Finance Minister Tonio Fenech said that the government had put forward proposals for early retirement schemes for shipyard workers in a meeting with General Workers Union (GWU) officials yesterday afternoon.
Addressing the media after a meeting with the GWU regarding the privatisation of Malta Shipyards, Mr Fenech said there were still points of divergence between the government and the union.
This was confirmed by GWU secretary general Tony Zarb, who said, when contacted by this newspaper, that the government’s proposal regarding the schemes was something completely new to them and they asked for some time to give their reaction to the schemes.
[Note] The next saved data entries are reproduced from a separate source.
Task: estimate the ML-r2SCAN result for Mn3Ni7MoIr2 [Pmmn].
Answer: shear modulus 98 GPa

Q: What does ML-r2SCAN give for F6 Mg1 Sn1 Zn1 [P312, trigonal]?
A: The shear modulus is 24.1 GPa.

Q: What does ML-r2SCAN give for B6 Ba2 O12 Pb1 [R3̄c, rhombohedral]?
A: The shear modulus is 16.5 GPa.

Task: estimate the ML-r2SCAN+rVV10 result for Fe1 Gd1 Pd4 Te6 [Pnma, orthorhombic].
Answer: shear modulus 20.6 GPa

Q: What does ML-r2SCAN+rVV10 give for SrY2I2 [R-3m]?
A: The shear modulus is 15.3 GPa.

Task: estimate the ML-r2SCAN result for Ga6 Hf1 Zn1 [P4/mmm, tetragonal].
Answer: shear modulus 27.5 GPa

Task: estimate the ML-r2SCAN+U result for Fe1 Mo3 Nb1 O16 Y2 [Cmce, orthorhombic].
Answer: shear modulus 35.5 GPa

Q: What does ML-r2SCAN give for InGa9Ni9Rh [Cmme]?
A: The shear modulus is 57 GPa.

Q: What does ML-r2SCAN give for Cr4 Ga1 In1 N2 [P6̄m2, hexagonal]?
A: The shear modulus is 89 GPa.

Q: What does ML-r2SCAN give for Cd1 Mg1 N2 P2 Zr2 [P1̄, triclinic]?
A: The shear modulus is 54 GPa.

Task: estimate the ML-r2SCAN result for As2 P1 Ru3 [Pnma, orthorhombic].
Answer: shear modulus 94 GPa

Q: What does ML-r2SCAN give for Ir1 Ni3 O12 W2 Zr2 [P6/mmm, hexagonal]?
A: The shear modulus is 85 GPa.

Q: What does ML-r2SCAN give for Sc6Cu2Sn [Immm]?
A: The shear modulus is 39.5 GPa.

Q: What does ML-r2SCAN+rVV10 give for Hf7 In9 S29 Te2 [Cm, monoclinic]?
A: The shear modulus is 18.7 GPa.

Q: What does ML-r2SCAN give for In4 Mg2 Pd3 Sn3 Zr4 [R3̄m, rhombohedral]?
A: The shear modulus is 44.7 GPa.

Q: What does ML-r2SCAN give for CaGa2O4 [Pnma]?
A: The shear modulus is 99 GPa.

Within ML-r2SCAN meta-GGA, Pd2Ni2CdNb (Amm2) is found to have a density of states at the Fermi level of 0.499 per eV per atom.
MgO2Al2 (P4/mbm) was studied in ML-r2SCAN meta-GGA, where its density of states at the Fermi level equals 0.091 per eV per atom.
Within ML-r2SCAN meta-GGA, Pd6TaTi (P4/mmm) is found to have a density of states at the Fermi level of 0.706 per eV per atom.
SnFe18Ti15Hf2 (P1) was studied in ML-r2SCAN meta-GGA, where its density of states at the Fermi level equals 0.298 per eV per atom.
Bi3Rh2La (Pmc21) was studied in ML-r2SCAN meta-GGA, where its density of states at the Fermi level equals 0.562 per eV per atom.
PtPd3Ba8O12 (Immm) was studied in ML-r2SCAN meta-GGA, where its density of states at the Fermi level equals 0.211 per eV per atom.
Sn2AuSc4 (Cmmm) was studied in ML-r2SCAN meta-GGA, where its density of states at the Fermi level equals 0.633 per eV per atom.
Within ML-r²SCAN+rVV10, ZrBS (Cmcm) is found to have a density of states at the Fermi level of 0.220 per eV per atom.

Tl2Pd(SeSb4)2·6H2O (space group No. 14)
functional: ML-r²SCAN+U
electron effective mass m*: 0.65 m_e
# Estimates from a network trained on simulations for real and hypothetical materials (not first-principles results)

Ba2MnAlO5 (Ima2) by ML-r2SCAN+U => zero point energy 59 meV/atom
Ca2TeS (R-3m) by ML-r2SCAN+rVV10 => zero point energy 30 meV/atom
Mg2O3 (Iba2) by ML-r2SCAN+U => zero point energy 76 meV/atom
CsV2Fe3O10 (R3) by ML-r2SCAN+U => zero point energy 68 meV/atom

ML estimates for real and hypothetical materials (not first-principles results).

At the ML-r2SCAN+U level, La2Re2O7 (P-421m) shows a bulk modulus of 170 GPa.
At the ML-r2SCAN+rVV10 level, BaSn$_3$S$_4$ (R-3m) shows a bulk modulus of 55 GPa.
At the ML-r2SCAN+rVV10 level, Sb$_2$Ge$_5$Te$_9$ (P31m) shows a bulk modulus of 31.1 GPa.
At the ML-DFT (r2SCAN) level, ZnRh$_4$Be$_3$ (P4/mmm) shows a bulk modulus of 215 GPa.
According to ML-r2SCAN+rVV10, Sc3CsO (Pm-3m) has a bulk modulus of 41.1 GPa.
According to ML-DFT (r2SCAN), La$_7$AlCo$_3$Si$_3$Ni$_4$ (I-4m2) has a bulk modulus of 67 GPa.
At the ML-DFT (PBEsol) level, ScNb$_2$B$_2$ (P4/nmm) shows a bulk modulus of 176 GPa.
At the ML-DFT (r2SCAN) level, HoTcZr (Imma) shows a bulk modulus of 112 GPa.
At the ML-DFT (r2SCAN) level, AgAuSe (Cmcm) shows a bulk modulus of 34.8 GPa.
At the ML-r2SCAN+rVV10 level, BaSn$_2$Te$_3$ (Pmc2$_1$) shows a bulk modulus of 28.8 GPa.
At the ML-DFT (r2SCAN) level, TiCuAuIr (F-43m) shows a bulk modulus of 205 GPa.
According to ML-DFT (r2SCAN), SnAs$_2$O$_4$ (P4$_2$/mbc) has a bulk modulus of 25.1 GPa.
According to ML-DFT (r2SCAN), EuRhCa$_3$ (I4mm) has a bulk modulus of 26.4 GPa.
At the ML-DFT (r2SCAN) level, SrCa5Ga7 (Imm2) shows a bulk modulus of 41.4 GPa.
At the ML-r2SCAN+rVV10 level, Sm$_3$Y$_4$Mg$_4$Ti$_3$N$_3$O$_{16}$ (P2$_1$2$_1$2$_1$) shows a bulk modulus of 161 GPa.
According to ML-DFT (r2SCAN), La$_2$ZnO$_4$ (Cmce) has a bulk modulus of 138 GPa.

# Output of a DFT surrogate for possibly hypothetical materials

## HfTiPbN (space group P-6m2)
ML-r2SCAN results
ωp: 5.08 eV

## CdZnSe2 (space group Cm, No. 8), gold substitutional on zinc (Au_Zn), at the chemical potential limit most favorable to the defect
ML-r2SCAN+rVV10 with HSE06 band edges results
remark: further charges may be stable
formation energy (EF = Eg/2): 0.99 eV

## GeS (001) (Pnma)/GaAs (100) (F-43m) stack, coincidence cell 2
ML-r2SCAN+rVV10 results
remark: this method failed a lab check
separation work: 0.65 J/m2

## InGa3P4 (space group P-43m, No. 215), silicon substitutional on gallium (Si_Ga)
ML-r2SCAN with HSE06 band edges results
remark: further charges may be stable
E(+/0) - E_VBM: 2.06 eV

## InSb/In0.5Al0.5As on InP(110)
ML-HSE06+SOC results
remark: this method failed a lab check
VBO (InSb − In0.5Al0.5As): 1.49 eV

## Mn2TeS (space group I-42d, No. 122), evaluated at temperature T = 300 K
ML-r2SCAN+rVV10 results
lattice thermal conductivity κ_pure of isotopically pure material: 5.0 W/(m·K)

## Zr3Ir/In2AsP (001) interface
ML-r2SCAN with HSE06 band edges results
remark: this method failed a lab check
electron barrier height: -0.13 eV

## Tc on amorphous Al2O3
ML-r2SCAN results
remark: a learned potential made the glass; this method failed a lab check
effective gate work function φm,eff: 4.22 eV

## K4Al6O12Te (space group I-43m, No. 217)
ML-DD-RSH-CAM with spin-orbit coupling results
estimated band-gap energy: 5.64 eV

## FrK8CuS2O11 (space group P-1, No. 2)
ML-DD-RSH-CAM with spin-orbit coupling results
estimated band-gap energy: 6.36 eV

## amorphous Si0.5Ta0.26Y0.24O1.22N0.52
ML-r2SCAN results
remark: a learned potential made the glass
energy of formation: -2.51 eV per atom

## IrZn2Sb (space group P3121), (01-12) surface
ML-r2SCAN+rVV10 results
surface energy per unit area: 1.17 J/m2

Mr Fenech said: “We have not come to a conclusion as yet, but the union should be giving us its counter-proposals regarding the technicalities of the early retirement schemes by Friday. I hope the process will not be drawn out unnecessarily. The government will be issuing an international call for expression of interest to privatise Malta Shipyards on 11 August.”
Mr Zarb said the union would “probably” give its reaction to the government’s proposals by Friday.
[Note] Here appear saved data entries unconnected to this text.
Estimates, from a fitted model

# ML-estimated thermal conductivity [W m⁻¹ K⁻¹]; ML-estimated atomic volume [Å³]
Cd0.78Ca0.22Cl2: 1.02, 25.7
Ba4Ga2Co7H28: 2.47, 10.41
BaPdO3: 3.78, 14.45
ScSbRu: 14.1, 18.86
Sc0.14Yb1.86Si2O7 (No. 12): 4.44, 12.48
AlSe: 14.3, 24.3
TlTmTe2: 0.96, 33.1
HfAl5Bi3O14: 2.07, 12.01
Learned estimates of DFT results for real and hypothetical materials (not first-principles results):

orthorhombic Mn$_5$Co$_3$Ni$_{10}$Ge$_9$ (space group Pnma, #62) by ML-DFT-PBEsol → ΔE$_f$ -0.2 eV atom⁻¹
monoclinic SrCoTe$_2$Se (space group P2$_1$/m, #11) by ML-r2SCAN+rVV10 → ΔE$_f$ -0.8 eV atom⁻¹
Li3Ge (space group P63/mcm) by ML-DFT-r2SCAN → ΔE$_f$ -0.3 eV atom⁻¹
tetragonal Ca$_6$CdCu (space group I4/mmm, #139) by ML-DFT-r2SCAN → ΔE$_f$ -0.1 eV atom⁻¹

Output of a DFT surrogate for possibly hypothetical materials (not simulated directly).

When AlCrO₃ (#15) is calculated with ML-r²SCAN+U, the vibrational free energy at 100 K is 86.1 meV/atom.
When NaLaTe2 (R-3m) is calculated with ML-r²SCAN+rVV10, the vibrational free energy at 100 K is 10.1 meV/atom.
When CdBeS₂ (#33) is calculated with ML-r²SCAN, the vibrational free energy at 100 K is 48.6 meV/atom.
When Sr₂SbPO₆ (#87) is calculated with ML-r²SCAN+U, the vibrational free energy at 100 K is 61.9 meV/atom.
When C₁₈H₂₀CuN₄S₆ (#2) is calculated with ML-r²SCAN+rVV10, the vibrational free energy at 100 K is 195.9 meV/atom.
When BaCaZr₂O₆ (#194) is calculated with ML-r²SCAN+U, the vibrational free energy at 100 K is 53.9 meV/atom.
When Pr₄Nd₂Zn₃Te₈S₄ (#227) is calculated with ML-r²SCAN, the vibrational free energy at 100 K is 16.2 meV/atom.
When LiTbGe (#189) is calculated with ML-r²SCAN, the vibrational free energy at 100 K is 32.6 meV/atom.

Estimates from a network trained on simulations for real and hypothetical materials.

Calculations on Ca₂LaSc₆As₂Pt₃ (P23) with ML-r2SCAN yield a bandgap calculated with spin–orbit coupling (SOC) of 0.0 eV.
With ML-r2SCAN and r2SCAN+rVV10, we obtain for YbRa2GeSe4 (I222) a sub-bandgap reflectance of 0.21.
With ML-DD-RSH-CAM, we obtain for a H interstitial in LiNbO₃ (R3c) (remark: further charges may be stable) a (+/0) level's depth below the conduction band minimum of 1.1 eV.
Calculations on CeTl₃In₆SnCl₁₅ (P4/nmm) with ML-r2SCAN+rVV10 yield an electron effective mass for density of states calculations of 8 m₀.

Estimates, from a fitted model

ML-estimated formation enthalpy [eV per atom]:
TaGe: -0.33
LaInRh4: -0.52
PAu3: 0.02
Cs6Sr2Tl2Si5N12: -0.78
IrBr: -0.05
FeO3H3: -1.3
Sm2Hf2O7: -3.8
Pr2Ti2O7: -3.6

As for the international call for expression of interest to privatise Malta Shipyards, the GWU secretary general said they had not discussed this matter with Mr Fenech and stopped short of going into further detail regarding yesterday’s meeting.
The minister said that according to the experts’ analysis of Malta Shipyards’ situation, for it to be viable, the workforce would have to be reduced from 1,700 to between 450 and 700.
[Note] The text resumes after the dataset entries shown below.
Ta6Co5Fe (Immm), (013) surface by ML-DFT-r2SCAN → surface energy per unit area 2.8 J m-2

# Neural-network predictions for known or invented materials

Crystal & Space group & Method & Remark & Result \\
\hline
Al$_{18}$ZnCo$_8$Mn$_9$ & Ibam & ML-r²SCAN & - & estimated electronic band gap 0.00 eV \\
Ag$_3$Hf/HfO$_2$ interface & - & ML-r²SCAN & a learned potential made the glass & ideal work of separation with unrelaxed surfaces 1.61 J m⁻² \\
NaHoCaSe$_2$S & Cmcm & ML-HSE & 4f levels left out & estimated electronic band gap 2.52 eV \\
amorphous SiO2/HfO2 with an oxide layer of 50% Gd and 50% U & - & ML-r²SCAN & a learned potential made the glass; this method failed a lab check; the HfO2 is largely crystalline & threshold voltage shift -0.226 V \\
MgGaRhGe & F-43m & ML-r²SCAN & - & ħω_p 5.69 eV \\
I41/amd Sn(110) on P4/nmm SnO(001) & - & ML-r2SCAN+rVV10 & this method failed a lab check & work per unit area to separate the interface into two free surfaces 0.44 J m⁻² \\
CaCdAsI & R3m & ML-HSE & - & estimated electronic band gap 1.94 eV \\
V$_5$ZrSc$_4$ & P4/mmm & ML-r²SCAN & - & ħω_p 2.20 eV \\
{"formula": "amorphous Zr0.88W0.07Si0.05O2.07", "xc": "ML-r2SCAN+rVV10", "remark": "a learned potential made the glass", "material density [g/cm3]": 5.50}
A fitted model's guesses for materials that may not exist (not simulated directly):

A (0 0 1) slab of SSc3Se3 (space group #2) was studied in ML-r2SCAN+rVV10, where its E_surf equals 0.67 J/m².

Al2InO5 (space group #4) was studied in ML-r2SCAN+U+rVV10, where its predicted bandgap energy equals 2.51 eV.

melt-quenched amorphous ZnO–In2O3–HfO2–TiO2 (39.5 mol% ZnO, 13 mol% In2O3, 24.9 mol% HfO2, 22.6 mol% TiO2) was studied in ML-r2SCAN+rVV10 (remark: a learned potential made the glass), where its formation energy per atom (E_form) equals -2.60 eV atom⁻¹.

Within ML-r2SCAN+rVV10 with HSE06 band edges, the PdBi2/ML ZrNCl junction (remark: this method failed a lab check) is found to have an n-type SBH of 0.14 eV.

Estimates, from a fitted model

For each compound: ML-estimated Debye temperature [K]; ML-estimated thermal conductivity [W/(m K)]
MnPdSb0.15As0.85 is 210 7.1
GdPtCd is 190 16.6
BaY2NiSe5 is 230 1.01
Sr0.9595Mg0.0505AgAs is 230 1.67
Ti2In21Mo9Au2 is 250 2.92
Ba7Si12Ru12 is 280 10.5
GaRhO3 is 510 9.9
Hf2CeNiRh2Al3 is 280 8.9
NiAl12Ta is 450 25.9
InSiPbSe is 160 6.0
ZrS2.85Si0.15 is 300 2.72
CdCu2GeS2Se2 is 260 1.70
Na2SrGe4 is 250 2.30
HfTiAu is 270 25.8
Lu2InPt2 is 200 22.5
Hf7B13 is 710 124
As2Co0.19Fe0.81 is 480 6.0
Ta2RhC is 320 19.4
Ca0.1Eu0.9Cd2Bi2 [P-3m1] is 140 1.28
Ba0.37Sr0.63Pb3 is 130 12.7
La2BCo9 is 300 12.0
MnPt0.3Pd0.7Si is 320 8.4
V1.7Ti0.3Al20.2 is 440 17.9
Sr2PbS3 is 250 1.20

“We are looking at workers’ rights, particularly by taking into consideration the EU directive regarding transfer of business. The privatisation process could fail if the call for expression of interest is unsuccessful, or if we fail to reach an agreement regarding the number of workers applying for the early retirement schemes.”
Mr Fenech said that the schemes would be open to everyone and no limit whatsoever will be imposed.
Asked what happens if too many employees apply for the early retirement schemes, the minister said he did not want to speculate on this matter. However, he said that in such a situation, should the privatisation happen, the new company buying Malta Shipyards would then issue adverts to employ new people.
While he failed to give details of the schemes, particularly since the discussions with the union are ongoing, Mr Fenech said the privatisation would be similar to that of Malta Freeport.
In the case of the Freeport, the land was transferred by means of a 30- or 40-year emphyteusis, he said, adding that Malta Shipyards will be sold on condition it will be used for ship repair purposes only. As he has done previously in Parliament, Mr Fenech categorically denied the land could be used for real estate purposes.
Asked if he was confident that the sale of the Shipyards would be high enough to fund the early retirement schemes, Mr Fenech said it was too early to see into the details of the negotiation process and the government would be seeking the advice of international companies in this regard.
“The Shipyards are simply overmanned right now. While the government is not in a position to give guarantees regarding employment opportunities for workers that will have to leave, the early retirement schemes do not preclude anyone from re-entering the workforce. We want to help employees in this transition,” he said.